I didn’t feel anything after no presence or anything. I guess I thought maybe you’d feel something notice something but she was just gone. I assumed maybe as this was my Nan that her presence wouldn’t be bothering with me or I wasn’t tapped in enough to her. I realize how stupid this sounds.
The second death was my father this was nothing like my Nan’s death. There was nothing beautiful about it. It was ugly and harsh. He died at home of a heart attack. Alone with his 2 and 3 year old daughters. It is believed he died around 8 pm as he had the children’s dinner out of the oven but hadn’t dished it up. I assume he went to the living room to get them and collapsed. He wasn’t found until the next day at 11am. The children were alone with him all night. It was the worst possible way he could have died. The way he wouldn’t have wanted to die. I didn’t see the body and I am glad of this. I had the opportunity but I kept remembering how my Nan looked how empty she looked and didn’t want to see him like that. We had a strange family dynamic my dad was very private we didn’t see each other often, but I loved him immensely as I know he loved me.
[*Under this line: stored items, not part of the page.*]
Simulation summary

- an adlayer of AlCl on Al-terminated RuAl(100), 1.07 nm² cell: rev-vdW-DF2 (remark: lies above a mixture of thinner and denser layers in rev-vdW-DF2) work function of the adsorbate-covered surface at 1.9 per nm² 4.05 eV
- Al(111) + 1.2 Cl/nm² (adsorbed on the bare surface), 0.83 nm² cell: r2SCAN+rVV10 (remark: this method missed its lab check on level shifts) vacuum level relative to the Fermi level 4.82 eV, ΔΦ relative to the unmodified surface 0.63 eV
- CHC overlayer on C54 TiSi$_{2}$(131) (mixed Si/Ti termination, a < b < c), 1.11 nm² cell: rev-vdW-DF2 (remark: the surface itself rearranges; lies above a mixture of thinner and denser layers in rev-vdW-DF2) work function of the adsorbate-covered surface at 7.2 per nm² 3.96 eV, average Bader charge per adsorbate at a coverage of 7.2 nm⁻² -1.57 e
- wolfram in Im$\bar{3}$m, free-standing (100) slab, 0.63 nm thick,, 4 atomic layers: r²SCAN (remark: this method missed its lab check on elements' work functions; magnetic here, unlike the bulk, perhaps spuriously) workfunction ϕ 4.04 eV
- adsorbate layer of CN on Al$_{3}$Ta(110) with Al termination, 1.4 nm² cell: rev-vdW-DF2 (remark: the surface itself rearranges; at best metastable in rev-vdW-DF2; lies above a mixture of thinner and denser layers in rev-vdW-DF2; may be far too high, as forms that rebuild the surface were set aside) work function of the adsorbate-covered surface at 8.6 per nm² 4.73 eV
- one Ag atom on a free-standing graphene monolayer with a divacancy and 4 substitutional N at its rim, where it lands, in a periodic sheet of 70 atoms: r2SCAN+rVV10 Φ (atom side) 3.97 eV
- NH$_{3}$(ads) on θ-phase CuAl$_{2}$(001), Al termination, 1.46 nm² cell: rev-vdW-DF2 (remark: at best metastable in rev-vdW-DF2; the program warned about an electronic state) work function of the adsorbate-covered surface at 6.8 per nm² 2.26 eV, average Bader charge per adsorbate at a coverage of 6.8 nm⁻² -0.24 e
- adlayer of cod on Si-terminated IrSi(011) (axes b < a < c), 1.57 nm² cell, cod: 1,5-cyclooctadiene: rev-vdW-DF2 work function of the adsorbate-covered surface at 0.6 per nm² 4.47 eV, average Bader charge per adsorbate at a coverage of 0.6 nm⁻² -1.29 e, work function of the adsorbate-covered surface at 1.3 per nm² 4.15 eV, average Bader charge per adsorbate at a coverage of 1.3 nm⁻² -1.34 e, work function of the adsorbate-covered surface at 1.9 per nm² 4.16 eV, average Bader charge per adsorbate at a coverage of 1.9 nm⁻² -1.29 e
- Ag(111) slab with an adatom, 1.80 nm² cell: r2SCAN+rVV10 vacuum level relative to the Fermi level 4.35 eV
- pseudomorphic V/W(100), 3 monolayers: r2SCAN+rVV10 (remark: the slab's magnetism may be an artefact) vacuum level relative to the Fermi level 3.83 eV, nearest-neighbour distance between first-layer atoms and substrate W atoms 2.69 Å, first-layer Bader charge per atom 0.56 e, abs(m$_{s}$) per atom in the topmost layer, Hirshfeld partitioning 1.48 μ_B, d-band center of the top layer relative to the Fermi level 0.80 eV
- pseudomorphic Zr on bare TiN(111), ending in Ti, 1 monolayer: r2SCAN+rVV10 (remark: the slab's magnetism may be an artefact) vacuum level relative to the Fermi level 4.35 eV, nearest-neighbour distance between first-layer atoms and substrate Ti atoms 3.09 Å, abs(m$_{s}$) per atom in the topmost layer, Hirshfeld partitioning 0.57 μ_B, d-band center of the top layer relative to the Fermi level 1.63 eV
- pseudomorphic Pd/Zn(0001), 1 monolayer: r2SCAN+rVV10 vacuum level relative to the Fermi level 5.11 eV, nearest-neighbour distance between first-layer atoms and substrate Zn atoms 2.61 Å, first-layer Bader charge per atom -0.21 e, abs(m$_{s}$) per atom in the topmost layer, Hirshfeld partitioning 0.00 μ_B, d-band center of the top layer relative to the Fermi level -2.62 eV
- Co(0001) with an adlayer of C atoms, 0.85 nm² cell: rev-vdW-DF2 (remark: the surface itself rearranges; may be far too high, as forms that rebuild the surface were set aside) work function of the adsorbate-covered surface at 11.8 per nm² 5.45 eV, average Bader charge per adsorbate at a coverage of 11.8 nm⁻² -0.80 e, work function of the adsorbate-covered surface at 14.1 per nm² 5.71 eV, average Bader charge per adsorbate at a coverage of 14.1 nm⁻² -0.78 e
- ruthenium metal in P6$_{3}$/mmc, free-standing (10$\bar{1}$0) slab, 0.47 nm thick,, 4 atomic layers, both faces Ru-terminated and cut 0.78 Å above the next layer: RPBE on rescaled r2SCAN geometries (remark: this method missed its lab check on elements' work functions) workfunction ϕ 4.72 eV
- acac adlayer/NiAl(110) (Al/Ni termination), 1.64 nm² cell, acac: acetylacetonate: rev-vdW-DF2 work function of the adsorbate-covered surface at 2.4 per nm² 3.18 eV, average Bader charge per adsorbate at a coverage of 2.4 nm⁻² -1.01 e, work function of the adsorbate-covered surface at 3.0 per nm² 2.95 eV, average Bader charge per adsorbate at a coverage of 3.0 nm⁻² -1.02 e, work function of the adsorbate-covered surface at 3.7 per nm² 2.66 eV, average Bader charge per adsorbate at a coverage of 3.7 nm⁻² -1.09 e
- copper in Fm$\bar{3}$m, free-standing (110) slab, 5.06 nm thick,, 40 atomic layers: r²SCAN (remark: this method missed its lab check on elements' work functions) workfunction ϕ 4.35 eV
- adsorbed CH$_{3}$C on the Al/Sc-terminated (111) surface of Al$_{3}$Sc, 1.16 nm² cell: rev-vdW-DF2 (remark: the surface itself rearranges) work function of the adsorbate-covered surface at 5.2 per nm² 3.69 eV, average Bader charge per adsorbate at a coverage of 5.2 nm⁻² -2.05 e, work function of the adsorbate-covered surface at 6.0 per nm² 3.76 eV, average Bader charge per adsorbate at a coverage of 6.0 nm⁻² -2.00 e, work function of the adsorbate-covered surface at 8.6 per nm² 3.52 eV, work function of the adsorbate-covered surface at 9.5 per nm² 3.30 eV
- Pd(111) + 15.3 H/nm² (adsorbed on the bare surface), 0.79 nm² cell: RPBE//r2SCAN+rVV10 (remark: its electronic state is in doubt; r2SCAN+rVV10 missed its lab check on level shifts; r2SCAN+rVV10's magnetism here may be an artefact) vacuum level relative to the Fermi level 5.17 eV, ΔΦ relative to the unmodified surface 0.14 eV
- adlayer of PF$_{3}$ on the Si termination of MnP-type RhSi(011) in the b < a < c setting, 1.58 nm² cell: rev-vdW-DF2 work function of the adsorbate-covered surface at 0.6 per nm² 4.99 eV, average Bader charge per adsorbate at a coverage of 0.6 nm⁻² -0.03 e, work function of the adsorbate-covered surface at 1.3 per nm² 5.11 eV, average Bader charge per adsorbate at a coverage of 1.3 nm⁻² -0.03 e, work function of the adsorbate-covered surface at 1.9 per nm² 5.21 eV, average Bader charge per adsorbate at a coverage of 1.9 nm⁻² -0.02 e
- AlPt in P2$_{1}$3, freestanding nanowire (growth direction [110], diameter 1.2 nm), 54 atoms per repeat, as Al27Pt27: RPBE on rescaled r2SCAN geometries (remark: this method missed its lab check on elements' work functions) workfunction ϕ 4.51 eV
- adsorbate layer of SiH on NiSi$_{2}$(111) with Si termination, 1.15 nm² cell: rev-vdW-DF2 work function of the adsorbate-covered surface at 0.9 per nm² 4.72 eV, average Bader charge per adsorbate at a coverage of 0.9 nm⁻² 0.03 e, work function of the adsorbate-covered surface at 5.2 per nm² 4.61 eV, average Bader charge per adsorbate at a coverage of 5.2 nm⁻² 0.06 e, work function of the adsorbate-covered surface at 9.5 per nm² 4.32 eV, average Bader charge per adsorbate at a coverage of 9.5 nm⁻² 0.06 e
- pristine Mo(110), full inhibitor layer of phenylphosphonic acid (bound by PhPO3H2 → PC6H6O3* + ½ H2), 1.54 nm² cell, 2.0 molecules per nm²: r2SCAN+rVV10 electronic work function (eWF) 3.42 eV
- Ir in Fm-3m, free-standing 1.11 nm thick (111) film, 5 atomic layers, with 7.8 F atoms/nm² adsorbed in an ordered layer on the top face: RPBE on rescaled r2SCAN geometries (remark: this method missed its lab check on elements' work functions) (Φ$_{top}$ + Φ$_{bottom}$)/2 6.32 eV
- an adlayer of NH2 on Co/Si-terminated CoSi2(110), 1.21 nm² cell: rev-vdW-DF2 (remark: the surface itself rearranges; at best metastable in rev-vdW-DF2; a forced packing, past saturation) work function of the adsorbate-covered surface at 14.8 per nm² 2.46 eV, average Bader charge per adsorbate at a coverage of 14.8 nm⁻² -0.71 e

Again I felt nothing. Shouldn’t I be able to feel him a presence or something. Though saying that right after he died both my youngest brother and I were scared to be alone. Like we felt he would pop up and speak to us from beyond. I guess you don’t need to feel a presence or that you are being watched over. Maybe it is just something people con themselves into feeling and it is just psychosomatic.
This is how I got to here constantly wondering if we are just electricity and chemicals or a soul that leaves our body and travels elsewhere.
You see I am firm in my belief in God but as previously stated I have a somewhat cohesive view of religion and science. Therefore, it begs the question of what is a soul. It’s all I can think about.